When using multiple Kubernetes clusters on Azure Container Service, I see people executing the az acs kubernetes get-credentials command every time they need to reconnect to a different cluster. This works, but is not needed. You can do it easier.
To get access to a Kubernetes cluster hosted on Azure Container Service you get access with the following command:
az acs kubernetes get-credentials –resource-group=myresourcegroup –name=myacscluster –ssh-key-file “C:\privatekeyopenssl”
The –ssh-key-file is optional. If you leave it, your ssh file should be located in c:\users\yourname\.ssh . To read more about the ssh file, read my blogpost about it.
When you execute the command above, a config file is written to c:\users\yourname\.kube
When you want a connection to a different Kubernetes Cluster on Azure Container Service you execute the az acs kubernetes get-credentials command again, but with the correct parameters ofcourse:
az acs kubernetes get-credentials –resource-group=myotherresourcegroup –name=myotheracscluster –ssh-key-file “C:\otherprivatekeyopenssl”
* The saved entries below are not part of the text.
Simulation summary

1. (110) Ti$_3$CuZn$_2$ surface (P4/mmm), 3.9 Å slab: r2SCAN+D3(BJ) specific surface energy 2.2 J/m2
2. Ti4C3O (Pm-3m): PBEsol transverse sound velocity v$_t$ of the polycrystalline aggregate 6.196 km/s, elastic Debye temperature θ$_D$ 953.2 K
3. (100) RuIr$_3$Co surface (C2/m), 9.7 Å slab: vdW-DF2 calculated electronic band gap 0.0 eV
4. ScAl$_2$GaO$_6$ (R3): HSE06 calculated largest gap near E$_F$ 6.576 eV, calculated energy of the lowest unoccupied state relative to the highest occupied state 6.576 eV
5. AsNbO$_4$ (P$\bar{1}$), two-dimensional crystal, layer number N = 1: rVV10 CBM depth below vacuum 3.6 eV
6. (11$\bar{2}$0) Li$_2$Ba$_2$SbBi surface (P$\bar{6}$m2), 9.8 Å slab: TASK CBM depth below vacuum 1.1 eV
7. Cd4HgSe2Te3 (Cm), As substituting for Te (site 2 of 3), 1 in 9: LDA (remark: doubtful) net spin magnetic moment per cell 0.495 Bohr magnetons, largest atomic spin magnetic moment 0.049 Bohr magnetons
8. ordered GaP$_{0.5}$As$_{0.25}$Sb$_{0.25}$ (P222$_1$), C substituting for P (C$_{P}$) (site 1 of 2), 1 in every 8 substituted: r2SCAN+D3(BJ)-ATM calculated largest gap near E$_F$ 0.641 eV, calculated energy of the lowest unoccupied state relative to the highest occupied state 0.000 eV
9. (010) sigma-nickel pyrophosphate surface, 4.9 Å slab: HSE06 (remark: not the ground state) mean nearest-neighbour distance 1.616 angstrom, height difference between the highest and lowest nuclei in the film 3.909 angstrom, minimum interatomic distance 1.513 angstrom
10. (110) RuPt$_3$ surface (P4/mmm), 3.9 Å slab: PBEsol (remark: doubtful) density of states N(E) averaged over approximately E$_F$ ± 0.2 eV 1.194 states/eV per atom
11. Ir$_4$Zn$_5$, film, in (110) orientation,, thickness ≈ 11 Å, indexed as {100} in the underlying cubic cell, Ga substituted for the outermost Zn: PBEsol density of states N(E) averaged over approximately E$_F$ ± 0.2 eV 0.687 states/eV per atom
12. (10$\bar{1}$0) LaPt$_4$Zn$_2$Al surface (R$\bar{3}$m), 6.2 Å slab: HSE06 (remark: doubtful: it includes the strain energy of another functional's geometry) specific surface energy 1.4 J/m2
13. NaRhS2 (P-3m1), (10-10) surface, 9.3 Å film: WC (remark: doubtful: it includes the strain energy of another functional's geometry) specific surface energy 0.8 J/m2
14. nickel perrhenate (NiRe$_2$O$_8$) (P$\bar{3}$m1): r2SCAN+rVV10 largest atomic spin magnetic moment 1.707 Bohr magnetons
15. Ba2AlTaO6 (Fm-3m), neutral Ta-on-Al antisite, 40-atom cell: HSE06 calculated largest gap near E$_F$ 3.796 eV, calculated energy of the lowest unoccupied state relative to the highest occupied state 0.000 eV
16. Zr2RuPd (P4/mmm), neutral Ru-on-Zr antisite, 32-atom cell, from the pure elements: PBEsol formation energy 1.1 eV
17. (100) Ti$_2$VO$_6$ surface (Pnnm), 9.3 Å slab: HSE06 CBM depth below vacuum 4.4 eV
18. Ca$_4$BiTe$_2$Br (I4/mmm): LDA calculated largest gap near E$_F$ 0.879 eV, calculated energy of the lowest unoccupied state relative to the highest occupied state 0.879 eV
19. (10$\bar{1}$0) Pb$_3$Se$_2$Te surface (P$\bar{3}$m1), 11.4 Å slab: r2SCAN specific surface energy 0.4 J/m2
20. La$_2$YO$_3$ (P$\bar{3}$m1), neutral La vacancy (V$_{La}$), 24-atom supercell: r2SCAN mean radial shift ⟨Δr⟩ of the defect's first neighbours (negative if inward) 0.054 angstrom, maximum atomic displacement in the host lattice 0.085 angstrom
21. (100) Y$_2$Pd$_2$In surface (P4/mbm), 7.7 Å slab: PBEsol WF 3.2 eV
22. LaSc$_2$NO$_2$ (P$\bar{3}$m1), neutral La vacancy (V$_{La}$), 54-atom supercell: r2SCAN+SOC density of states N(E) averaged over approximately E$_F$ ± 0.4 eV 0.243 states/eV per atom
23. Co8N (Fm-3m), (111) surface, 8.2 Å film: HSE06 (remark: doubtful: it includes the strain energy of another functional's geometry) specific surface energy 1.8 J/m2
24. Pd$_7$Ag (Fm$\bar{3}$m), neutral Ag on the Pd site (Ag$_{Pd}$) (next to 2 Ag and 10 Pd), supercell of 32 atoms, under palladium-rich conditions: MS1 (remark: doubtful: it includes the strain energy of another functional's geometry) formation energy -0.1 eV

This second command edits the existing config file. Now the config file contains both clusters and the corresponding contexts. You can open the file to see it, but also request the contexts in the command prompt with:
kubectl config get-contexts
This results in:
The asterisk marks the current context you are working on now.
When you want to switch contexts, execute:
kubectl config use-context mycluster-master
Now you are connected to the other context.
So no need to execute az acs kubernetes get-credentials again.